The Student Room Group

stas 2 mei poisson distribution

stuck on part of a question,

1, Weak spots occur at random in the manufacture of a certain cable at an average rate of 1 per 100 metres. If x represents the number of weak spots in 100 metres of cable, write down the distribution of x.

x ~ B(100, 0.01)
x ~ P(1)

Lengths of this cable are wound on to drums. Each drum carries 50 metres of cable. Find the probability that a drum will have 3 or more weak spots.

λ = 0.5

P(x>3) = 1 - P(x<2)

= 0.0144 (from tables)

A contractor buys 5 such drums. Find the probability that two have just one weak spot each and the other three have none.

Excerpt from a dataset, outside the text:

# A fitted model's guesses for materials that may not exist (not simulated directly)

We ran ML-HSE06 on the (10-11) surface of Sm3MnGaS7 (P63) (from the bulk band edges) (remark: 4f levels left out) and found that its ionization potential is 5.99 eV. We ran ML-HSE06 on the (001) monoclinic BBeHO5Si surface (P21/c, no. 14) (from the bulk band edges) and found that its ionization potential is 9.41 eV. We ran ML-r2SCAN+rVV10 on the (010) triclinic C18F4Li28N4O10S2Zn surface (P-1, no. 2) (from the bulk band edges) and found that its ionization potential is 4.28 eV. When the (103) orthorhombic MgO3V2 surface (Immm, no. 71) (from the bulk band edges) is calculated with ML-r2SCAN+U, the ionization potential is 2.38 eV. When the (10-1) monoclinic Cl7Pa3S5 surface (P21/m, no. 11) (from the bulk band edges) is calculated with ML-r2SCAN+rVV10, the ionization potential is 5.79 eV. We ran ML-r2SCAN on the (01-15) rhombohedral BBe2F2FrO3 surface (R32, no. 155) (from the bulk band edges) and found that its ionization potential is 7.56 eV. When the (213) surface of Sr2SnGeO6 (I4/m) (from the bulk band edges) is calculated with ML-r2SCAN+U, the ionization potential is 5.91 eV. When the (010) surface of C26H20N2O8 (P-1) (from the bulk band edges) is calculated with ML-r2SCAN+rVV10, the ionization potential is 5.51 eV. We ran ML-HSE06 on the (001) monoclinic P2SnSr2 surface (P21/c, no. 14) (from the bulk band edges) and found that its ionization potential is 3.66 eV. We ran ML-HSE06 on the (001) surface of Sr(OH)2 (Pnma) (from the bulk band edges) and found that its ionization potential is 6.54 eV. We ran ML-HSE06 on the (010) triclinic C11H12N4 surface (P-1, no. 2) (from the bulk band edges) and found that its ionization potential is 5.68 eV. When the (101) triclinic CaMgP2S7 surface (P-1, no. 2) (from the bulk band edges) is calculated with ML-r2SCAN, the ionization potential is 6.52 eV. We ran ML-HSE06 on the (110) surface of Li2CeAs2 (P42/nmc) (from the bulk band edges) and found that its ionization potential is 4.15 eV. When the (11-20) hexagonal AgAsBa2Se surface (P63/mmc, no. 194) (from the bulk band edges) is calculated with ML-r2SCAN+rVV10, the ionization potential is 3.07 eV. When the (001) surface of KSrNb2O6F (Immm) (from the bulk band edges) is calculated with ML-HSE06, the ionization potential is 5.62 eV. When the (001) surface of PCoF5 (C2/c) (from the bulk band edges) is calculated with ML-r2SCAN+U, the ionization potential is 7.55 eV. We ran ML-HSE06 on the (130) orthorhombic BaIn4O7 surface (Cmcm, no. 63) (from the bulk band edges) and found that its ionization potential is 5.92 eV. We ran ML-r2SCAN on the (001) monoclinic Li3NaS2 surface (P21/m, no. 11) (from the bulk band edges) and found that its ionization potential is 4.14 eV. When the (010) orthorhombic Cl3SrTl surface (Pnma, no. 62) (from the bulk band edges) is calculated with ML-HSE06, the ionization potential is 6.87 eV. When the (010) surface of Rb2AgTaS4 (Fddd) (from the bulk band edges) is calculated with ML-r2SCAN+rVV10, the ionization potential is 5.66 eV. We ran ML-HSE06 on the (201) monoclinic As2Ga2H2O10Pb surface (C2/m, no. 12) (from the bulk band edges) and found that its ionization potential is 8.49 eV. We ran ML-HSE06 on the (010) surface of Sr3LaNb6SbO22 (P2221) (from the bulk band edges) and found that its ionization potential is 7.78 eV. We ran ML-HSE06 on the (10-1) monoclinic Ca5Se6Sn surface (C2/m, no. 12) (from the bulk band edges) and found that its ionization potential is 4.72 eV. We ran ML-HSE06 on the (10-12) surface of LaInTeO6 (P-31c) (from the bulk band edges) and found that its ionization potential is 8.22 eV. When the (0001) trigonal AlEuO6Te surface (P312, no. 149) (from the bulk band edges) is calculated with ML-HSE06, the ionization potential is 7.38 eV. We ran ML-HSE06 on the (010) orthorhombic Cu4FeO8Sb surface (Cmmm, no. 65) (from the bulk band edges) and found that its ionization potential is 7.38 eV. We ran ML-r2SCAN+rVV10 on the (20-1) monoclinic CaCuInTe3 surface (Cm, no. 8) (from the bulk band edges) and found that its ionization potential is 4.87 eV. We ran ML-r2SCAN on the (110) tetragonal O5Sr4Zn surface (I4/m, no. 87) (from the bulk band edges) and found that its ionization potential is 3.72 eV. We ran ML-r2SCAN on the (001) surface of Y(CN2)F (Cmcm) (from the bulk band edges) and found that its ionization potential is 5.85 eV. We ran ML-HSE06 on the (102) tetragonal GaGeLiO4 surface (I-4, no. 82) (from the bulk band edges) and found that its ionization potential is 9.04 eV. When the (001) surface of La5Rh2O12 (C2/m) (from the bulk band edges) is calculated with ML-r2SCAN, the ionization potential is 5.03 eV. When the (11-1) monoclinic C12H8Li2O6 surface (P21/c, no. 14) (from the bulk band edges) is calculated with ML-HSE06, the ionization potential is 6.64 eV.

This is the part im stuck on, if anyone could help and write out what to do sort of like i have above that would be great :smile:
Reply 1
A similar question to above, which i am equally stuck on!

A soiologist claims that only 3% of all suitably qualified students from inner city shool go to university. Use his Vlaim and the Poisson approixmation to the binomial distribution to estimate the probability that in a randomly chosen group of 200 such students

i) exactly 5 go to university

ii) more than 5 go to university

^ these I'm okay with, its the next part..

iii) Another group of 100 students is also chosen. Find the probability that exactly 5 of each group go to university.
Reply 2
dreamer86
A contractor buys 5 such drums. Find the probability that two have just one weak spot each and the other three have none.

There are 5C2 = 10 ways in which that can happen:

11000 (first two drums have one weak spot each, last three have none)
10100
10010
10001
01100
01010
01001
00110
00101
00011

Each of these 10 possibilities has probability

[e^(-0.5)*0.5]^2 [e^(-0.5)]^3 = 0.25e^(-2.5)

So the answer is 10*0.25e^(-2.5) = 2.5e^(-2.5) = 0.205.

iii) Another group of 100 students is also chosen. Find the probability that exactly 5 of each group go to university.

P(first group has exactly 5 who go to uni)*P(second group has exactly 5 who go to uni)
= [e^(-6) 6^5/5!]*[e^(-3) 3^5/5!]
= 0.0162
Reply 3
Thankyou, you helped me yesterday!

with the second one i realised that you have to multiply the two together, as they are not the same because different number of students if that makes sense, but im okay on that now :smile:

with the first question, I understand the 5C2 part and that
[e^(-0.5)*0.5]^2 [e^(-0.5)]^3 = 0.25e^(-2.5)
the first bracket is ^2 because 2 drums have a weak spot and the second bracket is ^3 as 3 drums dont, and there are 5 altogether, but how do you know what goes in the actual brackets?

im sorry to be a pain, you have helped me loads though
Reply 4
dreamer86
with the second one i realised that you have to multiply the two together, as they are not the same because different number of students if that makes sense, but im okay on that now :smile:

Sorry, I misread the question: I thought the groups were of equal size.

The answer is

P(first group has exactly 5 who go to uni)*P(second group has exactly 5 who go to uni)
= [e^(-6) 6^5/5!]*[e^(-3) 3^5/5!]
= 0.0162

with the first question, I understand the 5C2 part and that
[e^(-0.5)*0.5]^2 [e^(-0.5)]^3 = 0.25e^(-2.5)
the first bracket is ^2 because 2 drums have a weak spot and the second bracket is ^3 as 3 drums dont, and there are 5 altogether, but how do you know what goes in the actual brackets?

The number of weak spots on a drum has the Poisson(0.5) distribution.

P(a drum has exactly one weak spot) = e^(-0.5)*0.5
P(a drum has no weak spots) = e^(-0.5)
Reply 5
Jonny W
Sorry, I misread the question: I thought the groups were of equal size.

The answer is

P(first group has exactly 5 who go to uni)*P(second group has exactly 5 who go to uni)
= [e^(-6) 6^5/5!]*[e^(-3) 3^5/5!]
= 0.0162


The number of weak spots on a drum has the Poisson(0.5) distribution.